Canonical published today a set of new Ubuntu kernel security updates to patch a total of 10 vulnerabilities discovered by various security researchers in the Linux kernel.

The new Ubuntu kernel security updates are available for all supported Ubuntu Linux releases, including Ubuntu 20.04 LTS (Focal Fossa), Ubuntu 18.04 LTS (Bionic Beaver), and Ubuntu 16.04 LTS (Xenial Xerus), and all supported architectures and flavors, including 32-bit, 64-bit, arm, kvm, gcp, gke, aws, oracle, azure, and oem.

Affecting all supported Ubuntu releases and kernel flavors, a use-after-free vulnerability (CVE-2020-16119) discovered by Hador Manor in Linux kernel’s DCCP protocol implementation could allow local attacker to cause a denial of service (system crash) or possibly execute arbitrary code.
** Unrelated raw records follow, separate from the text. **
DFT results

DFT (r2SCAN) run on amorphous InGaZnO4 of low density (5.53 g/cm³), Ga atom (bonded to 4 O; 3.58 Å from the defect) at an O vacancy (charge +2; the missing O was bonded to 1 In, 1 Ga and 1 Zn; nearest metals Ga at 2.0 Å, Zn at 2.1 Å, In at 2.3 Å, Ga at 2.6 Å and Ga at 3.3 Å) (remark: not checked against measurements; a learned potential made the glass; includes a lasting rearrangement of the glass; without the cell's charged background, about 0.2 eV higher per unit of positive charge; with the core hole its sign may differ) finished: initial-state Ga 1s binding-energy shift (relative to its element's mean in the defect-free film) = 0.56 eV, initial-state Ga 1s binding-energy shift (relative to the same atom without the defect) = 0.12 eV
DFT (r2SCAN) run on amorphous indium gallium zinc oxide with an atomic ratio of In:Ga:Zn = 10:1:1, Ga atom (bonded to 4 O; 3.49 Å from the defect) at an O vacancy holding two H (charge +2; as one H on metal and a hydroxyl; the missing O was bonded to 2 In, 1 Ga and 1 Zn; nearest metals In at 2.1 Å, Zn at 2.2 Å, In at 2.2 Å, Ga at 2.4 Å and Ga at 3.7 Å) (remark: not checked against measurements; a learned potential made the glass; without the cell's charged background, about 0.2 eV higher per unit of positive charge; with the core hole its sign may differ) finished: initial-state Ga 1s binding-energy shift (relative to its element's mean in the defect-free film) = 0.06 eV, initial-state Ga 1s binding-energy shift (relative to the same atom without the defect) = 0.18 eV
DFT (r2SCAN) run on amorphous indium gallium zinc oxide with an atomic ratio of In:Ga:Zn = 1:3:2, Ga atom (bonded to 4 O; 3.03 Å from the defect) at an O vacancy (charge +2; the missing O was bonded to 2 In and 1 Ga; nearest metals Ga at 2.0 Å, Ga at 2.4 Å, In at 2.4 Å, In at 3.0 Å and Ga at 3.0 Å) (remark: not checked against measurements; a learned potential made the glass; includes a lasting rearrangement of the glass; without the cell's charged background, about 0.2 eV higher per unit of positive charge; with the core hole its sign may differ) finished: initial-state Ga 1s binding-energy shift (relative to its element's mean in the defect-free film) = -0.44 eV, initial-state Ga 1s binding-energy shift (relative to the same atom without the defect) = 0.08 eV
DFT (r2SCAN) run on amorphous In-Ga-Zn oxide (In:Ga:Zn = 1:3:6), Ga atom (bonded to 4 O; 3.12 Å from the defect) at an O vacancy holding one H (charge +1; as H on metal; the missing O was bonded to 2 Ga and 1 Zn; nearest metals Ga at 1.8 Å, Zn at 2.3 Å, Ga at 2.3 Å, Zn at 3.1 Å and Ga at 3.1 Å) (remark: not checked against measurements; a learned potential made the glass; without the cell's charged background, about 0.2 eV higher per unit of positive charge; with the core hole its sign may differ) finished: initial-state Ga 1s binding-energy shift (relative to its element's mean in the defect-free film) = 0.56 eV, initial-state Ga 1s binding-energy shift (relative to the same atom without the defect) = 0.05 eV
DFT (r2SCAN) run on a-InGaO (In:Ga = 1:5), Ga atom (bonded to 4 O; 2.83 Å from the defect) at an O vacancy holding two H (charge 0; as two H on metals; the missing O was bonded to 1 In and 3 Ga; nearest metals Ga at 2.1 Å, Ga at 2.1 Å, In at 2.3 Å, Ga at 2.8 Å and In at 3.5 Å) (remark: not checked against measurements; a learned potential made the glass; with the core hole its sign may differ) finished: initial-state Ga 1s binding-energy shift (relative to its element's mean in the defect-free film) = 0.51 eV, initial-state Ga 1s binding-energy shift (relative to the same atom without the defect) = 0.02 eV
DFT (r2SCAN) run on a-GaZnO (Ga:Zn = 1:2), Ga atom (bonded to 4 O; 3.67 Å from the defect) (the lower in shift of 2 such) at an O vacancy holding one H (charge -1; as H on metal; the missing O was bonded to 2 Ga and 2 Zn; nearest metals Ga at 1.8 Å, Zn at 2.6 Å, Zn at 2.8 Å, Zn at 3.3 Å and Zn at 3.4 Å) (remark: not checked against measurements; a learned potential made the glass; metals trap two of the electrons, and in HSE06 such forms are almost never as stable as charge +1; includes a lasting rearrangement of the glass; without the cell's charged background, about 0.2 eV higher per unit of positive charge; with the core hole its sign may differ) finished: initial-state Ga 1s binding-energy shift (relative to its element's mean in the defect-free film) = -0.10 eV, initial-state Ga 1s binding-energy shift (relative to the same atom without the defect) = -0.16 eV
DFT (r2SCAN) run on Ga2O3 in the amorphous phase, Ga atom (bonded to 4 O; to 5 O without the defect; 3.24 Å from the defect) at interstitial H (charge -1; as a hydroxyl; nearest metals Ga at 2.4 Å, Ga at 2.4 Å, Ga at 2.5 Å, Ga at 2.8 Å and Ga at 3.2 Å) (remark: not checked against measurements; a learned potential made the glass; metals trap two of the electrons, and in HSE06 such forms are almost never as stable as charge +1; includes a lasting rearrangement of the glass; without the cell's charged background, about 0.2 eV higher per unit of positive charge; with the core hole its sign may differ) finished: initial-state Ga 1s binding-energy shift (relative to its element's mean in the defect-free film) = -0.15 eV, initial-state Ga 1s binding-energy shift (relative to the same atom without the defect) = 0.13 eV
DFT (r2SCAN) run on a-GaZnO (Ga:Zn = 5:1), Ga atom (bonded to 4 O; 3.73 Å from the defect) at an O vacancy (charge 0; the missing O was bonded to 3 Ga; nearest metals Ga at 1.5 Å, Ga at 1.9 Å, Ga at 2.5 Å, Ga at 3.1 Å and Ga at 3.5 Å) (remark: not checked against measurements; a learned potential made the glass; with the core hole its sign may differ) finished: initial-state Ga 1s binding-energy shift (relative to its element's mean in the defect-free film) = -0.05 eV, initial-state Ga 1s binding-energy shift (relative to the same atom without the defect) = -0.18 eV
DFT (r2SCAN) run on amorphous indium gallium zinc oxide with an atomic ratio of In:Ga:Zn = 1:4:1, Ga atom (bonded to 5 O; to 4 O without the defect; 2.47 Å from the defect) at interstitial H (charge -1; as a hydroxyl; nearest metals Ga at 2.4 Å, Ga at 2.5 Å, In at 2.6 Å, Ga at 2.7 Å and In at 2.9 Å) (remark: not checked against measurements; a learned potential made the glass; metals trap two of the electrons, and in HSE06 such forms are almost never as stable as charge +1; includes a lasting rearrangement of the glass; without the cell's charged background, about 0.2 eV higher per unit of positive charge; with the core hole its sign may differ) finished: initial-state Ga 1s binding-energy shift (relative to its element's mean in the defect-free film) = 0.01 eV, initial-state Ga 1s binding-energy shift (relative to the same atom without the defect) = -0.12 eV
DFT (r2SCAN) run on a-GaZnO (Ga:Zn = 1:1), Ga atom (bonded to 4 O; 2.52 Å from the defect) at interstitial H (charge -1; as a hydroxyl; nearest metals Ga at 2.4 Å, Ga at 2.5 Å, Zn at 2.5 Å, Ga at 2.7 Å and Ga at 2.9 Å) (remark: not checked against measurements; a learned potential made the glass; metals trap two of the electrons, and in HSE06 such forms are almost never as stable as charge +1; includes a lasting rearrangement of the glass; without the cell's charged background, about 0.2 eV higher per unit of positive charge; with the core hole its sign may differ) finished: initial-state Ga 1s binding-energy shift (relative to its element's mean in the defect-free film) = -0.08 eV, initial-state Ga 1s binding-energy shift (relative to the same atom without the defect) = 0.02 eV
DFT (r2SCAN) run on amorphous indium gallium zinc oxide with an atomic ratio of In:Ga:Zn = 3:1:2, Ga atom (bonded to 4 O; 3.91 Å from the defect) at interstitial H (charge +1; as a hydroxyl; nearest metals Zn at 2.3 Å, Zn at 2.4 Å, In at 2.6 Å, In at 2.6 Å and In at 2.8 Å) (remark: not checked against measurements; a learned potential made the glass; without the cell's charged background, about 0.2 eV higher per unit of positive charge; with the core hole its sign may differ) finished: initial-state Ga 1s binding-energy shift (relative to its element's mean in the defect-free film) = 0.45 eV, initial-state Ga 1s binding-energy shift (relative to the same atom without the defect) = 0.09 eV
DFT (r2SCAN) run on amorphous In-Ga oxide (In:Ga = 2:1), Ga atom (neighbours O at 1.87, 1.89, 1.95 and 1.98 Å; H at 1.93 Å; nearest metal In at 3.03 Å; 1.93 Å from the defect) at an O vacancy holding one H (charge -1; as H on metal; the missing O was bonded to 3 In and 1 Ga; nearest metals In at 1.7 Å, Ga at 2.2 Å, In at 2.2 Å, Ga at 2.5 Å and Ga at 3.5 Å) (remark: not checked against measurements; a learned potential made the glass; metals trap two of the electrons, and in HSE06 such forms are almost never as stable as charge +1; without the cell's charged background, about 0.2 eV higher per unit of positive charge; with the core hole its sign may differ) finished: initial-state Ga 1s binding-energy shift (relative to its element's mean in the defect-free film) = 0.49 eV, initial-state Ga 1s binding-energy shift (relative to the same atom without the defect) = 0.56 eV
DFT (r2SCAN) run on amorphous In-Ga-Zn oxide (In:Ga:Zn = 2:3:1), Ga atom (bonded to 4 O; 3.35 Å from the defect) at interstitial H (charge -1; as a hydroxyl; nearest metals Zn at 2.5 Å, Ga at 2.5 Å, Ga at 2.6 Å, Ga at 2.8 Å and Ga at 3.2 Å) (remark: not checked against measurements; a learned potential made the glass; metals trap two of the electrons, and in HSE06 such forms are almost never as stable as charge +1; without the cell's charged background, about 0.2 eV higher per unit of positive charge; with the core hole its sign may differ) finished: initial-state Ga 1s binding-energy shift (relative to its element's mean in the defect-free film) = -0.29 eV, initial-state Ga 1s binding-energy shift (relative to the same atom without the defect) = 0.26 eV
DFT (r2SCAN) run on amorphous In-Ga-Zn oxide (In:Ga:Zn = 1:1:2), Ga atom (bonded to 4 O; 3.35 Å from the defect) at an O vacancy holding two H (charge 0; as two H on metals; the missing O was bonded to 2 In and 2 Zn; nearest metals Zn at 1.8 Å, In at 2.2 Å, In at 2.4 Å, Zn at 3.0 Å and Ga at 3.4 Å) (remark: not checked against measurements; a learned potential made the glass; with the core hole its sign may differ) finished: initial-state Ga 1s binding-energy shift (relative to its element's mean in the defect-free film) = 0.15 eV, initial-state Ga 1s binding-energy shift (relative to the same atom without the defect) = 0.03 eV
DFT (r2SCAN) run on amorphous indium gallium zinc oxide with an atomic ratio of In:Ga:Zn = 3:2:1, Ga atom (neighbours O at 1.82, 1.85, 1.85 and 1.86 Å; nearest metal Ga at 2.90 Å; 2.41 Å from the defect) at interstitial H (charge +1; as a hydroxyl; nearest metals Ga at 2.4 Å, Zn at 2.5 Å, Ga at 3.1 Å, In at 3.2 Å and Zn at 3.7 Å) (remark: not checked against measurements; a learned potential made the glass; without the cell's charged background, about 0.2 eV higher per unit of positive charge; with the core hole its sign may differ) finished: initial-state Ga 1s binding-energy shift (relative to its element's mean in the defect-free film) = 0.29 eV, initial-state Ga 1s binding-energy shift (relative to the same atom without the defect) = 0.32 eV
DFT (r2SCAN) run on amorphous In-Ga-Zn oxide (In:Ga:Zn = 2:1:3), Ga atom (bonded to 4 O; 3.34 Å from the defect) at interstitial H (charge +1; as a hydroxyl; nearest metals Ga at 2.4 Å, In at 2.6 Å, In at 2.7 Å, In at 2.8 Å and In at 3.1 Å) (remark: not checked against measurements; a learned potential made the glass; without the cell's charged background, about 0.2 eV higher per unit of positive charge; with the core hole its sign may differ) finished: initial-state Ga 1s binding-energy shift (relative to its element's mean in the defect-free film) = -0.05 eV, initial-state Ga 1s binding-energy shift (relative to the same atom without the defect) = 0.13 eV
DFT (r2SCAN) run on a-InGaO (In:Ga = 3:1), Ga atom (bonded to 4 O; to 5 O without the defect; 2.22 Å from the defect) at an O vacancy (charge 0; the missing O was bonded to 2 In and 2 Ga; nearest metals Ga at 1.8 Å, In at 1.9 Å, Ga at 2.2 Å, In at 2.7 Å and Ga at 3.3 Å) (remark: not checked against measurements; a learned potential made the glass; it may ionize in a larger cell; with the core hole its sign may differ) finished: initial-state Ga 1s binding-energy shift (relative to its element's mean in the defect-free film) = 0.19 eV, initial-state Ga 1s binding-energy shift (relative to the same atom without the defect) = 0.28 eV
DFT (r2SCAN) run on amorphous In-Ga oxide (In:Ga = 1:1), Ga atom (bonded to 5 O; 3.93 Å from the defect) at interstitial H (charge -1; as a hydroxyl; nearest metals Ga at 2.4 Å, In at 2.6 Å, In at 2.7 Å, Ga at 2.8 Å and Ga at 2.9 Å) (remark: not checked against measurements; a learned potential made the glass; the structure isn't a minimum in HSE06; metals trap two of the electrons, and in HSE06 such forms are almost never as stable as charge +1; includes a lasting rearrangement of the glass; without the cell's charged background, about 0.2 eV higher per unit of positive charge; with the core hole its sign may differ) finished: initial-state Ga 1s binding-energy shift (relative to its element's mean in the defect-free film) = -0.62 eV, initial-state Ga 1s binding-energy shift (relative to the same atom without the defect) = 0.06 eV
DFT (r2SCAN) run on amorphous indium gallium zinc oxide with an atomic ratio of In:Ga:Zn = 2:1:1, Ga atom (neighbours O at 1.84, 1.88, 1.88 and 1.93 Å; nearest metal In at 3.16 Å), pristine structure from quench run 6 (remark: not checked against measurements; a learned potential made the glass) finished: initial-state Ga 1s binding-energy shift (relative to its element's mean in the defect-free film) = 0.13 eV
DFT (r2SCAN) run on amorphous indium gallium zinc oxide with an atomic ratio of In:Ga:Zn = 1:2:1, Ga atom (neighbours O at 1.82, 1.86, 1.89, 2.02 and 2.14 Å; nearest metal Zn at 3.01 Å), pristine structure from quench run 3 (remark: not checked against measurements; a learned potential made the glass) finished: initial-state Ga 1s binding-energy shift (relative to its element's mean in the defect-free film) = 0.32 eV
DFT (r2SCAN) run on amorphous indium gallium zinc oxide with an atomic ratio of In:Ga:Zn = 3:1:1, Ga atom (bonded to 4 O; 3.96 Å from the defect) at interstitial H (charge -1; as H on metal; nearest metals In at 1.7 Å, In at 2.1 Å, In at 3.1 Å, In at 3.5 Å and Ga at 4.0 Å) (remark: not checked against measurements; a learned potential made the glass; usually not the lowest form at this charge; includes a lasting rearrangement of the glass; without the cell's charged background, about 0.2 eV higher per unit of positive charge; with the core hole its sign may differ) finished: initial-state Ga 1s binding-energy shift (relative to its element's mean in the defect-free film) = 0.10 eV, initial-state Ga 1s binding-energy shift (relative to the same atom without the defect) = 0.09 eV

Same goes for the CVE-2020-16120 vulnerability, discovered by Giuseppe Scrivano in Linux kernel’s overlay file system, which failed to perform permission checks under certain situations. This could allow a local attacker to bypass intended restrictions and gain read access to restricted files. However, this security issue doesn’t affect the Linux 4.4 kernel of Ubuntu 16.04 LTS and Ubuntu 14.04 ESM systems.

Also patched in this new Ubuntu kernel security updates are an out-of-bounds read vulnerability (CVE-2020-14314) discovered by Jay Shin in Linux kernel’s EXT4 file system implementation, which could allow a local attacker to crash the vulnerable system by causing a denial of service. This security issue also affects all supported Ubuntu releases, except for Ubuntu 18.04 LTS systems running Linux kernel 5.0 or 5.3.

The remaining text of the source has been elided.